* _Text section_:
All of lore.kernel.org
 help / color / mirror / Atom feed
From: Tim Chen <tim.c.chen@linux.intel.com>
To: Linus Torvalds <torvalds@linux-foundation.org>
Cc: Mel Gorman <mgorman@techsingularity.net>,
	Peter Zijlstra <peterz@infradead.org>,
	Ingo Molnar <mingo@elte.hu>, Andi Kleen <ak@linux.intel.com>,
	Kan Liang <kan.liang@intel.com>,
	Andrew Morton <akpm@linux-foundation.org>,
	Johannes Weiner <hannes@cmpxchg.org>, Jan Kara <jack@suse.cz>,
	Christopher Lameter <cl@linux.com>,
	"Eric W . Biederman" <ebiederm@xmission.com>,
	Davidlohr Bueso <dave@stgolabs.net>,
	linux-mm <linux-mm@kvack.org>,
	Linux Kernel Mailing List <linux-kernel@vger.kernel.org>
Subject: Re: [PATCH 2/2 v2] sched/wait: Introduce lock breaker in wake_up_page_bit
Date: Fri, 25 Aug 2017 15:19:53 -0700	[thread overview]
Message-ID: <f10f4c25-49c0-7ef5-55c2-769c8fd9bf90@linux.intel.com> (raw)
In-Reply-To: <CA+55aFyErsNw8bqTOCzcrarDZBdj+Ev=1N3sV-gxtLTH03bBFQ@mail.gmail.com>

On 08/25/2017 12:58 PM, Linus Torvalds wrote:
> On Fri, Aug 25, 2017 at 9:13 AM, Tim Chen <tim.c.chen@linux.intel.com> wrote:
>> Now that we have added breaks in the wait queue scan and allow bookmark
>> on scan position, we put this logic in the wake_up_page_bit function.
> 
> Oh, _this_ is the other patch you were talking about. I thought it was
> the NUMA counter threashold that was discussed around the same time,
> and that's why I referred to Mel.
> 
> Gods, _this_ patch is ugly.  No, I'm not happy with it at all. It
> makes that wait_queue_head much bigger, for this disgusting one use.

* _Exercise brief_:
Answer these questions about the mailing-list message above:
1. Who sent the message?
2. In which function does the quoted patch description put the new logic?
3. What does Linus Torvalds say the patch makes much bigger?

* _Data block_:
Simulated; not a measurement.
{"formula": "C18H18N2O6", "space_group": "P-1", "property": "refractive index and optical absorption", "method": {"name": "r²SCAN+rVV10 by independent particles, moved to HSE06's gap, without excitons, local fields, phonons or spin–orbit coupling", "program": "dft", "known_error": "In our tests on three crystals of molecules or rare-gas atoms the refractive index was 6 to 9% too high, partly because their relaxed cells are denser than the measured ones."}, "notes": ["Local fields, which are strong in a molecule or a molecular ion, would lower the index most along its bonds, and can halve the birefringence, though they hardly changed a carbonate's.", "The onsets rest on HSE06's gap, which is too narrow in such crystals, and leave out excitons, which lower a real edge and so take back much of that error, or reverse it. In our two tests, that gap lay 0.3 and 0.4 eV above the measured edge of absorption.", "Coordinates of k are in the reciprocal axes of the conventional cell.", "The remaining notes are on the crystal's structure and ground state.", "In a crystal of molecules, the gap in r²SCAN+rVV10 was typically 35 to 45% narrower than by G₀W₀ in our tests."], "values": {"refractive_index_at_long_wavelengths": 1.72, "electronic_permittivity": 2.96, "refractive_index_at_589_nm": 1.76, "refractive_index_at_589_nm_by_polarisation": {"at 27° from a": 1.53, "at 38° from b": 1.83, "at 43° from c": 1.89}, "birefringence_at_long_wavelengths": 0.325, "birefringence_at_589_nm": 0.358, "abbe_number": 27, "onset_of_direct_absorption_at_1_per_μm_eV": 4.32, "onset_above_band_gap_eV": 0.29, "onset_of_direct_absorption_at_10_per_μm_eV": 4.75, "direct_absorption_at_589_nm_per_μm": 0, "efficiency_of_an_ideal_solar_cell_0.5_μm_thick_by_direct_absorption_percent": 0.0}, "structure": {"cell": {"a": 3.672, "b": 8.564, "c": 12.745, "alpha": 86.95, "beta": 89.36, "gamma": 82.51}, "sites": [["C", "2i", 0.0605, 0.2682, 0.2617], ["C", "2i", 0.0833, 0.4166, 0.7923], ["C", "2i", 0.14, 0.3831, 0.3273], ["C", "2i", 0.1055, 0.6841, 0.8348], ["C", "2i", 0.1738, 0.5234, 0.8624], ["C", "2i", 0.1508, 0.972, 0.8745], ["C", "2i", 0.2237, 0.8008, 0.9072], ["C", "2i", 0.3394, 0.841, 0.4173], ["C", "2i", 0.4205, 0.9346, 0.5069], ["H", "2i", 0.1276, 0.1444, 0.286], ["H", "2i", 0.1435, -0.0107, 0.1334], ["H", "2i", 0.1349, 0.2905, 0.8098], ["H", "2i", 0.1599, 0.6441, 0.3821], ["H", "2i", 0.2634, 0.3533, 0.4039], ["H", "2i", 0.3016, 0.4813, 0.9365], ["H", "2i", 0.2649, 0.042, 0.9316], ["H", "2i", 0.2692, 0.9951, 0.7969], ["H", "2i", 0.3468, 0.8929, 0.5852], ["O", "2i", 0.2224, 0.7076, 0.4483], ["O", "2i", 0.3771, 0.8854, 0.3254], ["O", "2i", 0.3837, 0.7535, 0.9885], ["N", "2i", 0.0669, 0.5369, 0.3011]], "relaxed_in": "r²SCAN+rVV10", "starting_structure": "a measured one from the Crystallography Open Database"}, "ground_state": {"method": "r²SCAN+rVV10", "program": "dft", "energy_above_hull_meV_per_atom": 214, "magnetic_order": "none"}, "notes_on_the_results": {"notes": ["Every transition is moved up by 1.25 eV, which makes the least direct gap 4.03 eV, as in HSE06. That is also its band gap.", "The transition across r²SCAN+rVV10's least direct gap, at the zone-boundary point k = (0, 0, 0.5), is forbidden or nearly so: its Kane energy 2|p|²/m is under 0.01 eV. The first transition at that point whose mean Kane energy is 1 eV or more lies 0.79 eV higher.", "Some polarisation reaches 1 per μm at 4.29 eV, and at 4.49 eV all of them do, a spread of 0.21 eV. The first polarisation lies at 3° from b and the last at 42° from a, 60° apart.", "Up to 11 eV, the mean ε₂, smoothed by 0.1 eV, has 5 peaks, of which the lowest in energy and the most prominent are 1.6 at 4.9 eV, 4.4 at 5.9 eV, 2.9 at 7.5 eV and 2.0 at 10.0 eV.", "The remaining notes are on the crystal's structure and ground state.", "Its volume ends 10% smaller than in the measured structure from which it began. The calculation leaves out thermal and zero-point expansion."]}, "run_times": {"this_property": ["HSE06 single point with band energies (44 atoms, 24 k-points, bands at 5 k-points): 40 s on 16 vCPUs (Intel Xeon).", "r²SCAN+rVV10 single point with independent-particle optics (44 atoms, 48 k-points, 24-point k-mesh for the optics, 169 bands, k·p interpolation between the k-points): 37 s on 16 vCPUs (Intel Xeon).", "r²SCAN+rVV10 single point with independent-particle optics (44 atoms, 48 k-points, 1 k-point for the optics, 61 empty bands): 32 s on 16 vCPUs (Intel Xeon).", "Together these used 29 vCPU-minutes."]}}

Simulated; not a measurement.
{"series": "Al at the Σ3 (112)[1-10] symmetric tilt boundary of fcc metals", "what_changes": "the host", "about": "These values are gathered from the members' own records, and the series may have further members that aren't given here. A pair of members is compared in the methods that have both. The methods disagree on it if two put it in opposite orders, each by more than any stated margin, and it's otherwise too close to tell if one is within that margin. Signs are counted likewise. A percentage is null where the mean size is within the margin. Agreement between methods doesn't show that they're right.", "quantities": [{"quantity": "segregation energy, in eV: the guest's lowest form at the boundary less its lowest in the bulk, so negative where it's bound", "methods_and_checks": ["r²SCAN relaxations, from a learned potential's search, with the other methods as single points on those structures, scaled to their own lattices. They're at 0 K, with one guest in a small periodic cell. In our tests on 14 cases in metals, twice the area moved the lowest segregation energy by 0.04 eV on average (6% of the mean size, and at most 0.20 eV), and the change in the work of separation by 0.05 eV on average (5% of the mean size, and at most 0.39 eV). Harder searches on other potentials found a form over 0.05 eV lower, in the bulk or at the boundary, in none of 40 random cases, and on the faces in 1 of 40. This sort missed its lab check, of segregation energies in metals. Differences between guests' enthalpies in one metal were off by 0.43 eV, or 139% of their measured size. The median of three of our higher-energy boundaries stood for a polycrystal. Ours is the lowest site's energy at 0 K, while a measurement is made hot, and averages over many sites."], "members": [{"member": "Cu", "r²SCAN": -0.09, "PBEsol": -0.11, "RPBE": -0.05}, {"member": "Rh", "r²SCAN": -0.09, "PBEsol": -0.12, "RPBE": -0.09}, {"member": "Ir", "r²SCAN": -0.08, "PBEsol": -0.1, "RPBE": -0.08}], "agreement": {"margin": 0.05, "all methods": {"on_each_member's_sign": {"agree": 2, "disagree": 0, "too_close_to_tell": 1}, "on_each_pair's_order": {"agree": 0, "disagree": 0, "too_close_to_tell": 3}}, "PBEsol against r²SCAN": {"on_each_member's_sign": {"agree": 3, "disagree": 0}, "on_each_pair's_order": {"agree": 0, "disagree": 0, "too_close_to_tell": 3}, "mean_difference": -0.0233, "mean_absolute_difference_as_percent_of_the_mean_size": 26.9, "mean_absolute_difference_in_changes_between_members_as_percent_of_their_mean_size": null}, "RPBE against r²SCAN": {"on_each_member's_sign": {"agree": 2, "disagree": 0, "too_close_to_tell": 1}, "on_each_pair's_order": {"agree": 0, "disagree": 0, "too_close_to_tell": 3}, "mean_difference": 0.0133, "mean_absolute_difference_as_percent_of_the_mean_size": 15.4, "mean_absolute_difference_in_changes_between_members_as_percent_of_their_mean_size": null}}}, {"quantity": "change in the ideal work of separation, in eV for each guest, when the boundary is parted into two free faces, with the guest in its lowest form on or just under either face", "methods_and_checks": ["r²SCAN relaxations, from a learned potential's search, with the other methods as single points on those structures, scaled to their own lattices. They're at 0 K, with one guest in a small periodic cell. In our tests on 14 cases in metals, twice the area moved the lowest segregation energy by 0.04 eV on average (6% of the mean size, and at most 0.20 eV), and the change in the work of separation by 0.05 eV on average (5% of the mean size, and at most 0.39 eV). Harder searches on other potentials found a form over 0.05 eV lower, in the bulk or at the boundary, in none of 40 random cases, and on the faces in 1 of 40. This sort passed its lab check, of the sign of a guest's effect on cohesion in metals. Most of those measurements are loose, and the size of the change is unchecked."], "members": [{"member": "Cu", "r²SCAN": -0.08, "PBEsol": -0.08, "RPBE": 0.02}, {"member": "Rh", "r²SCAN": -0.28, "PBEsol": -0.32, "RPBE": -0.19}, {"member": "Ir", "r²SCAN": -0.57, "PBEsol": -0.67, "RPBE": -0.4}], "agreement": {"margin": 0.05, "all methods": {"on_each_member's_sign": {"agree": 2, "disagree": 0, "too_close_to_tell": 1}, "on_each_pair's_order": {"agree": 3, "disagree": 0}}, "PBEsol against r²SCAN": {"on_each_member's_sign": {"agree": 3, "disagree": 0}, "on_each_pair's_order": {"agree": 3, "disagree": 0}, "mean_difference": -0.0467, "mean_absolute_difference_as_percent_of_the_mean_size": 15.1, "mean_absolute_difference_in_changes_between_members_as_percent_of_their_mean_size": 20.4}, "RPBE against r²SCAN": {"on_each_member's_sign": {"agree": 2, "disagree": 0, "too_close_to_tell": 1}, "on_each_pair's_order": {"agree": 3, "disagree": 0}, "mean_difference": 0.12, "mean_absolute_difference_as_percent_of_the_mean_size": 38.7, "mean_absolute_difference_in_changes_between_members_as_percent_of_their_mean_size": 16.3}}}]}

* _The completed task_:
1. Tim Chen
2. wake_up_page_bit
3. The wait_queue_head